DARCLE.org

ARCHIVING

There are currently two ongoing initiatives to implement archiving, HomeBank and SecureHomeBank. There are a few differences between the two; one salient different pertains the type of data they will contain, with a typology set up in terms of how anonymized the data are.

We have defined four types:

Type 0, metadata: in the LENA system, this corresponds to .its files, containing timemarks of voice activity and a broad classification in terms of speaker (target child, adult male, adult female, etc). This meta data is almost totally anonymized (the date of birth might need to be removed), and does not contain any sensitive data; we are therefore envisioning of setting up an open data public archive for it.
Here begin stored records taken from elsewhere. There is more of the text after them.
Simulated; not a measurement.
{"formula": "CaO", "space_group": "Fm-3m", "property": "the electronic and static permittivities, Born charges and optical vibrations at Γ", "method": {"name": "the dielectric response, starting from the crystal as relaxed in r²SCAN+D3", "program": "our DFT code", "run_in": "r²SCAN+D3", "as_run": ["Our DFT code calculated the response to a field and the vibrations at Γ by perturbation theory in r²SCAN+D3, for the relaxed crystal."], "by_quantity": ["birefringence: r²SCAN+D3, of the electrons alone, at long wavelengths; in size", "refractive index: r²SCAN+D3, of the electrons alone, at long wavelengths"], "in_general": "Perturbation theory gives the electronic permittivity and, except in most magnets, the Born charges. Where it can't take the ground state's functional, another stands in. Harmonic vibrations give the ions' part. Against measurements, r²SCAN's electronic permittivity was typically 5% off (HSE06's 2%), at worst 31% high or 66% low, and the top frequency 3%. Across 120 crystals, r²SCAN's static permittivity was typically 4% off below 20, and 21% above. Our DFT code gives the electrons' response and force constants. A repeat uses VASP. Our own scripts take slopes where runs give only forces or Berry phases, impose symmetry and sum rules, find the modes, and apply Gonze and Lee's formulas."}, "notes": ["Our DFT code calculated the response to a field and the vibrations at Γ by perturbation theory in r²SCAN+D3, for the relaxed crystal."], "structure": {"cell": {"a": 4.774}, "sites": [["Ca", "4a", 0, 0, 0], ["O", "4b", 0.5, 0.5, 0.5]], "relaxed_in": "r²SCAN+D3", "starting_structure": "a measured one from the Crystallography Open Database"}, "values": {"electronic_permittivity": 3.53, "static_permittivity": 13.5, "refractive_index": 1.878, "birefringence": 0, "lowest_optical_vibration_at_Γ_in_cm⁻¹": 293, "highest_vibration_at_Γ_without_the_longitudinal_shift_in_cm⁻¹": 293, "highest_vibration_at_Γ_with_the_longitudinal_shift_in_cm⁻¹": 574}, "notes_on_the_results": {"notes": ["Electronic permittivity ε∞, with the ions held: 3.53. Well below the gap and above the vibrations, the mean gives a refractive index of 1.878.", "Born charges in e, as means over directions: Ca +2.33, O −2.33.", "Static permittivity, with the ions free and the cell held: 13.5. The ions' part comes from the vibration at 293 cm⁻¹, whose kinetic energy is 71% O and 29% Ca.", "Optical vibrations at Γ, without the longitudinal shift, in cm⁻¹: 293* (×3). Those marked * are infrared-active. With the field that a long polar wave brings, the highest frequency in any direction is 574 cm⁻¹."]}, "run_times": {"this_calculation": ["Our DFT code, r²SCAN+D3 DFPT Γ-point phonons, permittivity and Born charges with their ground state (2 atoms, 7×7×7 k-mesh, 8×8×8 k-mesh for the field's response in a reduced basis): 10 s on 4 vCPUs (Intel Xeon)."]}}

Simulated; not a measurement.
{"formula": "Sr2Ag3Al4Sn", "space_group": "P-4m2", "property": "electric field gradients and quadrupole couplings", "method": {"name": "r²SCAN", "program": "dft", "known_error": "In our tests on 74 crystals, 83 quadrupole couplings of various elements lay typically 10% from the measured ones, and within 25% four times in five, though small ones can be far off."}, "notes": ["The gradients are for atoms at rest. Vzz is the tensor's principal value of largest size. A coupling is the size of eQVzz/h, for the isotope's tabulated quadrupole moment Q (Stone, IAEA, INDC(NDS)-0833, 2021). A site's number counts its element's sites in the structure's order.", "Spin–orbit coupling is left out, which can move the gradients at and beside Sn. In our tests it moved some heavy elements' by next to nothing, and Bi's in Bi₂Se₃ by over half."], "caution": "Some of these results are doubtful; see the notes after them.", "structure": {"cell": {"a": 4.465, "c": 11.343}, "sites": [["Sr", "2g", 0, 0.5, 0.2567], ["Ag", "1a", 0, 0, 0], ["Ag", "2g", 0, 0.5, 0.6276], ["Al", "1c", 0.5, 0.5, 0.5], ["Al", "1d", 0, 0, 0.5], ["Al", "2g", 0, 0.5, 0.8553], ["Sn", "1b", 0.5, 0.5, 0]], "relaxed_in": "r²SCAN", "starting_structure": "a calculated one from the Alexandria database"}, "values": {"sites": {"Sr": {"Vzz_1e21_V_per_m2": 3.15, "asymmetry": 0.62, "isotope": "87Sr", "quadrupole_coupling_size_MHz": 23.3, "highest_NQR_line_MHz": 3.75}, "Ag1": {"Vzz_1e21_V_per_m2": -4.94, "asymmetry": 0.0}, "Ag2": {"Vzz_1e21_V_per_m2": -1.58, "asymmetry": 0.53}, "Al1": {"Vzz_1e21_V_per_m2": -0.96, "asymmetry": 0.0, "Vzz_axis": "along c", "isotope": "27Al", "quadrupole_coupling_size_MHz": 3.4, "highest_NQR_line_MHz": 1.02}, "Al2": {"Vzz_1e21_V_per_m2": -0.64, "asymmetry": 0.0, "Vzz_axis": "along c", "isotope": "27Al", "quadrupole_coupling_size_MHz": 2.28, "highest_NQR_line_MHz": 0.684}, "Al3": {"Vzz_1e21_V_per_m2": -0.79, "asymmetry": 0.6, "Vzz_axis": "along c (towards a neighbouring Ag)", "isotope": "27Al", "quadrupole_coupling_size_MHz": 2.81, "highest_NQR_line_MHz": 0.794}, "Sn": {"Vzz_1e21_V_per_m2": -10.2, "asymmetry": 0.0}}}, "ground_state": {"method": "r²SCAN", "program": "dft", "energy_above_hull_meV_per_atom": 69, "magnetic_order": "none"}, "notes_on_the_results": {"notes": ["By Löwdin's projections, Al1's p orbital along the axis of Vzz holds 0.88 electrons, and the two across it 0.75 each on average; Al2's p orbital along the axis of Vzz holds 0.86 electrons, and the two across it 0.75 each on average; Al3's p orbital along the axis of Vzz holds 0.80 electrons, and the two across it 0.77 each on average. These counts move charge from anions to cations, so they compare only between sites with like neighbours, and to about 0.03 electron. In our tests an imbalance of under 0.2 electron followed the gradient poorly.", "At Sr, Ag1, Ag2 and Sn, a coarser mesh of k-points may change the gradient by up to a quarter, or by 0.04 × 10²¹ V/m² where it is small."]}, "run_times": {"this_property": ["r²SCAN single point with electric field gradients (10 atoms, 1,620 k-points): 10 s on 16 vCPUs (AMD EPYC).", "r²SCAN single point with electric field gradients (10 atoms, 784 k-points): 41 s on 4 vCPUs (AMD EPYC).", "r²SCAN single point (10 atoms, 384 k-points): 36 s on 4 vCPUs (AMD EPYC).", "Together these used 7.8 vCPU-minutes."]}}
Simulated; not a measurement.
{"formula": "Cs3PbF6", "space_group": "P2_1/c", "property": "Bader charges", "method": {"name": "r²SCAN, with Bader's analysis of the density", "program": "our DFT code", "known_error": "In our tests on over 100 crystals, our DFT code's and VASP's mean charges of an element differed by 0.01 e in the median, and by about 0.3 e at most, in perchlorates, where our DFT code's match a calculation with all the electrons."}, "notes": ["A Bader charge is not an oxidation state: in a salt it's usually smaller, and in an alloy it also counts how the atoms share the space.", "Our own script averages the atoms' charges, and gives any maximum of the density on a bond between two like atoms of a non-metal or metalloid to those atoms.", "The values leave out spin–orbit coupling.", "The remaining notes are on the crystal's structure and ground state.", "r²SCAN can choose the wrong magnetic order, or give one to a crystal that really has none."], "caution": "The crystal's structure or ground state is in some doubt; see the notes after the results.", "structure": {"cell": {"a": 6.926, "b": 7.177, "c": 12.028, "beta": 125.15}, "sites": [["Cs", "2a", 0, 0, 0], ["Cs", "4e", 0.2337, 0.0456, 0.7485], ["Pb", "2d", 0.5, 0, 0.5], ["F", "4e", 0.1965, 0.1774, 0.457], ["F", "4e", 0.2654, 0.7465, 0.4362], ["F", "4e", 0.3839, 0.0484, 0.2849]], "relaxed_in": "r²SCAN", "starting_structure": "a calculated one from the Alexandria database"}, "values": {"mean_charges_e": {"Cs": 0.92, "Pb": 1.95, "F": -0.79}, "mean_basin_volumes_Å3": {"Cs": 37.3, "Pb": 17.3, "F": 18.6}}, "ground_state": {"method": "r²SCAN", "program": "our DFT code", "energy_above_hull_meV_per_atom": 41, "magnetic_order": "antiferromagnetic", "kind_of_order_is_decided_in_this_method": false}, "notes_on_the_results": {"notes": ["The remaining notes are on the crystal's structure and ground state.", "The magnetic order is undecided, since the lowest states are too close to rank with confidence.", "The gap depends on the order: in r²SCAN and on the same k-points, another state, with a net moment of 1.0 μB per formula unit, has a gap that is 0.25 eV narrower.", "The ground state's band edges weren't searched for again with spin–orbit coupling, so its gap with that may be too wide.", "Where a spin is spread over several atoms, as here, the gap in r²SCAN was typically about half of HSE06's in our tests.", "By the formula's charges, its Pb has a partly filled s shell, so in the real crystal those ions may split into two valences, and have no moments. In our tests the lowest forms of BaBiO₃, SrBiO₃ and BiO₂ had two Bi sites and no moments."]}, "run_times": {"this_property": ["Our DFT code, r²SCAN single point with Bader charges (40 atoms, 48 k-points, spin-polarised): 1.7 min on 16 vCPUs (Intel Xeon)."]}}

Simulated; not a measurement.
{"formula": "Mg2Rh3Al", "space_group": "Cmmm", "property": "plasma frequency and Fermi velocity", "method": {"name": "r²SCAN", "program": "The DFT code and BoltzTraP2 26.3.1", "known_error": "In our tests on 28 metals, its plasma frequencies missed the measured ones by 13% in the median and were mostly too high, most of all in the magnets Fe and FeSn, at 1.7 and 2.6 times the measured."}, "notes": ["BoltzTraP2 interpolated the bands from 946 irreducible k-points. The sums over the Fermi surface are at 300 K, without spin–orbit coupling. The plasma frequency is Drude's, unscreened. All electrons are taken to have one mean free path λ, which isn't calculated. Correlations that make electrons heavier are left out."], "structure": {"cell": {"a": 4.321, "b": 12.931, "c": 3.037}, "sites": [["Mg", "4i", 0, 0.3314, 0], ["Rh", "2c", 0.5, 0, 0.5], ["Rh", "4j", 0, 0.1589, 0.5], ["Al", "2a", 0, 0, 0]], "relaxed_in": "r²SCAN", "starting_structure": "a calculated one from the Alexandria database"}, "values": {"plasma_frequency_eV": 6.23, "rms_fermi_velocity_1e5_m_per_s": 7.68, "resistivity_times_mean_free_path_1e-16_ohm_m2": 9.93, "lowest_plasma_frequency_eV": 6.0, "highest_plasma_frequency_eV": 6.55, "resistivity_times_mean_free_path_along_best_axis_1e-16_ohm_m2": 8.81, "resistivity_times_mean_free_path_along_worst_axis_1e-16_ohm_m2": 10.7}, "ground_state": {"method": "r²SCAN", "program": "dft", "energy_above_hull_meV_per_atom": 2, "magnetic_order": "none"}, "notes_on_the_results": {"notes": ["The plasma frequency is 6.55 eV along c, 6.12 along b and 6.00 along a, with a root mean square of 6.23. On their own k-mesh, these sums have 0.36 states per eV and atom at the Fermi level.", "The resistivity times λ is 8.81 × 10⁻¹⁶ Ω m² along c, 10.5 along b and 10.7 along a, with a harmonic mean of 9.93."]}, "run_times": {"this_property": ["r²SCAN single point with band energies, 3 runs (6 atoms, 486 k-points): from 17 s (bands at 156 k-points) to 23 s (bands at 320 k-points) on 4 vCPUs (AMD EPYC), summing to 60 s.", "r²SCAN single point with band energies, 2 runs (6 atoms, 486 k-points): 6 s (bands at 384 k-points) and 9 s (bands at 946 k-points) on 16 vCPUs (AMD EPYC).", "BoltzTraP2, band interpolation and Boltzmann transport, 3 runs (6 atoms, 5 bands): from 17 s (384 irreducible k-points) to 19 s (946 irreducible k-points) on 4 vCPUs (AMD EPYC), summing to 54 s.", "Together these used 12 vCPU-minutes."]}}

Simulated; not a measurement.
{"formula": "KTlTeO3", "space_group": "P-3", "property": "Bader charges", "method": {"name": "r²SCAN, with Bader's analysis of the density", "program": "our DFT code", "known_error": "In our tests on over 100 crystals, our DFT code's and VASP's mean charges of an element differed by 0.01 e in the median, and by about 0.3 e at most, in perchlorates, where our DFT code's match a calculation with all the electrons."}, "notes": ["A Bader charge is not an oxidation state: in a salt it's usually smaller, and in an alloy it also counts how the atoms share the space.", "Our own script averages the atoms' charges, and gives any maximum of the density on a bond between two like atoms of a non-metal or metalloid to those atoms.", "The values leave out spin–orbit coupling.", "The remaining notes are on the crystal's structure and ground state.", "The gap in r²SCAN is typically 20 to 30% too narrow, by our tests."], "values": {"mean_charges_e": {"K": 0.86, "Tl": 0.74, "Te": 2.15, "O": -1.25}, "mean_basin_volumes_Å3": {"K": 19.1, "Tl": 29.8, "Te": 22.7, "O": 17.6}}, "structure": {"cell": {"a": 6.31, "c": 7.227}, "sites": [["K", "1a", 0, 0, 0], ["K", "1b", 0, 0, 0.5], ["Tl", "2d", "1/3", "2/3", 0.1295], ["Te", "2d", "1/3", "2/3", 0.6425], ["O", "6g", 0.1156, 0.3739, 0.7588]], "relaxed_in": "r²SCAN", "starting_structure": "a calculated one, made by putting other elements into a structure from the Materials Project or the Crystallography Open Database and relaxing it with the learned potential PET-OMat"}, "ground_state": {"method": "r²SCAN", "program": "our DFT code", "energy_above_hull_meV_per_atom": 26, "magnetic_order": "none"}, "run_times": {"this_property": ["Our DFT code, r²SCAN single point with Bader charges (12 atoms, 144 k-points): 25 s on 4 vCPUs (Intel Xeon)."]}}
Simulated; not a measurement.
{"series": "Loss of H from BiHₙ as a radical, in the gas", "what_changes": "the number of ligands, n", "about": "These values are gathered from the members' own records, and the series may have further members that aren't given here. A pair of members is compared in the methods that have both. The methods disagree on it if two put it in opposite orders, each by more than any stated margin, and it's otherwise too close to tell if one is within that margin. Signs are counted likewise. A percentage is null where the mean size is within the margin. Agreement between methods doesn't show that they're right.", "quantities": [{"quantity": "the reaction's enthalpy at 298 K, in kJ/mol", "methods_and_checks": ["Single points, in Gaussian bases, on PBE0-D3(BJ) structures, with shared vibrational and spin–orbit terms. CCSD(T) is in a triple-zeta basis, with MP2's correction to quadruple zeta. A member may never have been made. The check that follows covers only the members that are marked as within it. On 36 measured main-group bond enthalpies (nearly all to H, halogens or alkyls, and none of them to Ga or In), ωB97M-V is off by a mean of 10 kJ/mol (3.1%), and passes the marks that were set beforehand."], "members": [{"member": "BiH3", "ωB97M-V": 243.2, "PBE0-D3(BJ)": 238.8, "r²SCAN-D4": 240.0, "ωB97M(2)": 245.0, "CCSD(T)": 246.1}, {"member": "BiH2", "note": "BiH has a degenerate ground state, whose spin–orbit lowering (about 30 kJ/mol to first order) is treated only roughly, and may be missed in part or wholly. Every method shares that error.", "ωB97M-V": 205.5, "PBE0-D3(BJ)": 199.9, "r²SCAN-D4": 201.8, "ωB97M(2)": 204.0, "CCSD(T)": 203.4}, {"member": "BiH", "note": "BiH has a degenerate ground state, whose spin–orbit lowering (about 30 kJ/mol to first order) is treated only roughly, and may be missed in part or wholly. Every method shares that error.", "ωB97M-V": 212.1, "PBE0-D3(BJ)": 206.9, "r²SCAN-D4": 210.9, "ωB97M(2)": 208.3, "CCSD(T)": 206.6}], "agreement": {"margin": 4.0, "all methods": {"on_each_member's_sign": {"agree": 3, "disagree": 0}, "on_each_pair's_order": {"agree": 2, "disagree": 0, "too_close_to_tell": 1}}, "PBE0-D3(BJ) against ωB97M-V": {"on_each_member's_sign": {"agree": 3, "disagree": 0}, "on_each_pair's_order": {"agree": 3, "disagree": 0}, "mean_difference": -5.07, "mean_absolute_difference_as_percent_of_the_mean_size": 2.3, "mean_absolute_difference_in_changes_between_members_as_percent_of_their_mean_size": 3.2}, "r²SCAN-D4 against ωB97M-V": {"on_each_member's_sign": {"agree": 3, "disagree": 0}, "on_each_pair's_order": {"agree": 3, "disagree": 0}, "mean_difference": -2.7, "mean_absolute_difference_as_percent_of_the_mean_size": 1.2, "mean_absolute_difference_in_changes_between_members_as_percent_of_their_mean_size": 6.6}, "ωB97M(2) against ωB97M-V": {"on_each_member's_sign": {"agree": 3, "disagree": 0}, "on_each_pair's_order": {"agree": 3, "disagree": 0}, "mean_difference": -1.17, "mean_absolute_difference_as_percent_of_the_mean_size": 1.1, "mean_absolute_difference_in_changes_between_members_as_percent_of_their_mean_size": 14.9}, "CCSD(T) against ωB97M-V": {"on_each_member's_sign": {"agree": 3, "disagree": 0}, "on_each_pair's_order": {"agree": 2, "disagree": 0, "too_close_to_tell": 1}, "mean_difference": -1.57, "mean_absolute_difference_as_percent_of_the_mean_size": 1.6, "mean_absolute_difference_in_changes_between_members_as_percent_of_their_mean_size": 22.3}}}, {"quantity": "the length of the bond that breaks, in Å", "methods_and_checks": ["Relaxed in PBE0-D3(BJ), in the DFT code. On 33 measured gas-phase bond lengths, PBE0-D3(BJ) is off by a mean of 0.009 Å (0.5%), and passes the marks that were set beforehand."], "members": [{"member": "BiH3", "PBE0-D3(BJ)": 1.785}, {"member": "BiH2", "PBE0-D3(BJ)": 1.788}, {"member": "BiH", "PBE0-D3(BJ)": 1.792}]}]}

We would use a metadata file (like the one explained in this shared doc [1]) to be able to aggregate across datasets.
Type 1, annotated data: the idea here is to use the CHILDES repository and format for both the audio files and the human annotated data, provided of course that the parents have agreed to make public such data (which can only be partly anonymized, because it contains for instance the voice). Yet, the experimenter should make sure that this recording does NOT contain any sensitive data (such as regards health, political or religious beliefs, etc).
Type 2, raw data shareable with approved researchers: here, there is participant permission to share the data, but it has not been processed in any particular way, and hence it contains both personal and sensitive data. Such data should NOT be made totally public. Individual researchers can be granted access to this data, but will need to agree to certain terms of use and demonstrate training in research ethics, to ensure the privacy and confidentiality of the data are maintained.
Type 3, raw data: here, the data has not been processed in any particular way, and hence contain both personal and sensitive data. Such data should NOT be made public as such and will be stored in an encrypted format on a secure server. This data can however be made accessible to approved algorithms (speech processing, machine learning, etc), provided they only extract anonymized derived data (Level 0). ONLY metadata would be accessible to researchers. (The process of approbation/certification of the algorithm needs to be defined).

The HomeBank initiative would therefore contain data of the types 0-2, while the SecureHomeBank initiative would have data of the types 0 and 3.